▶ [PROBLEM DETAILS]: In the abstract on plurality and localism in translation studies, what is named as the keyword of the late 1990s?

▶ [TEXT PASSAGE]:
****************************************

Date: 12-14 August 2004

Venue: Sookmyung Women's University, Seoul, Korea 

 

Panel 1: Disciplinary Identity: Redefining Translation in the 21st Century

Plurality and Localism in Translation Studies

Mirella Agorni

Università degli Studi di Bologna, Italy

 

An increasing number of approaches to translation have been developed in recent years. As a consequence, the traditionally sharp distinction between linguistic- and literary-oriented translation studies is both dated and simplistic. The keyword of the late 1990s was plurality - of theoretical approaches, methodologies, aids and tools.

In this paper I ask whether plurality is to be perceived as a sign of development or of impending crisis in an area like translation studies, which has just recently begun to define its own frameworks and models. Is it still possible to speak of translation theory - or theories? Does the apparent fragmentation of approaches leave no space for anything but contingent speculation, strictly dependent on the material conditions in which translation takes place?

A concept of translation theory as integrated, rather than fragmented, could be the answer to our quest for unity, provided that such integration results in new, creative thinking. Several recent publications offer case studies in which methodological tools taken from diverse areas of translation studies are fruitfully integrated. One example is my own work on eighteenth-century women translators and travel writers, which explores the role of “localism” in historical research on translation (a concept introduced by Maria Tymoczko).

****************************************

▶ [DATA BELOW]:
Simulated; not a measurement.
{"formula": "ZrMoSb4", "space_group": "Cm", "property": "plasma frequency and Fermi velocity", "method": {"name": "r²SCAN", "program": "The DFT code and BoltzTraP2 26.3.1", "known_error": "In our tests on 28 metals, its plasma frequencies missed the measured ones by 13% in the median and were mostly too high, most of all in the magnets Fe and FeSn, at 1.7 and 2.6 times the measured."}, "notes": ["BoltzTraP2 interpolated the bands from 9044 irreducible k-points. The sums over the Fermi surface are at 300 K, without spin–orbit coupling. The plasma frequency is Drude's, unscreened. All electrons are taken to have one mean free path λ, which isn't calculated. Correlations that make electrons heavier are left out."], "caution": "Some of these results are doubtful; see the notes after them.", "structure": {"cell": {"a": 10.334, "b": 3.666, "c": 8.505, "beta": 119.39}, "sites": [["Zr", "2a", 0, 0, 0], ["Mo", "2a", 0.3046, 0, 0.3849], ["Sb", "2a", 0.2918, 0, 0.7124], ["Sb", "2a", 0.5614, 0, 0.309], ["Sb", "2a", 0.7586, 0, 0.1026], ["Sb", "2a", 0.9943, 0, 0.6437]], "relaxed_in": "r²SCAN", "starting_structure": "a calculated one, made by putting other elements into a structure from the Materials Project or the Crystallography Open Database and relaxing it with the learned potential PET-OMat"}, "values": {"plasma_frequency_eV": 0.47, "rms_fermi_velocity_1e5_m_per_s": 2.27, "resistivity_times_mean_free_path_1e-16_ohm_m2": 563, "lowest_plasma_frequency_eV": 0.31, "highest_plasma_frequency_eV": 0.65, "resistivity_times_mean_free_path_along_best_axis_1e-16_ohm_m2": 325, "resistivity_times_mean_free_path_along_worst_axis_1e-16_ohm_m2": null}, "ground_state": {"method": "r²SCAN", "program": "dft", "energy_above_hull_meV_per_atom": 18, "magnetic_order": "none"}, "notes_on_the_results": {"notes": ["The plasma frequency is 0.65 eV at 6° from the normal to the ab plane, 0.39 along b and 0.31 at 6° from a, with a root mean square of 0.47. On their own k-mesh, these sums have 0.039 states per eV and atom at the Fermi level.", "The resistivity times λ is 325 × 10⁻¹⁶ Ω m² at 5° from the normal to the ab plane, 781 along b and 1000 at 5° from a, with a harmonic mean of 563. A product of over 999 isn't given as a value, since it is only rough, and the k-mesh's noise can make it far too low.", "In this method it has few carriers, whose number rests on a slight overlap of the bands, so these figures are only rough.", "The remaining notes are on the crystal's structure and ground state.", "The ground state's bands, in r²SCAN, touch or overlap only slightly, and that functional can close a real gap."]}, "run_times": {"this_property": ["r²SCAN single point with band energies, 13 runs (6 atoms, 384 k-points): from 11 s (bands at 144 k-points) to 51 s (bands at 2,261 k-points) on 16 vCPUs (AMD EPYC), summing to 5.5 min.", "BoltzTraP2, band interpolation and Boltzmann transport, 4 runs (6 atoms, 3 bands): from 3 s (144 irreducible k-points) to 31 s (2,905 irreducible k-points) on 4 vCPUs (AMD EPYC), summing to 41 s.", "BoltzTraP2, band interpolation and Boltzmann transport (6 atoms, 3 bands, 9,044 irreducible k-points): 3.7 min on 32 vCPUs (AMD EPYC).", "Together these used 3.5 vCPU-hours."]}}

****************************************

▶ [SOLUTION]: Plurality: of theoretical approaches, methodologies, aids and tools.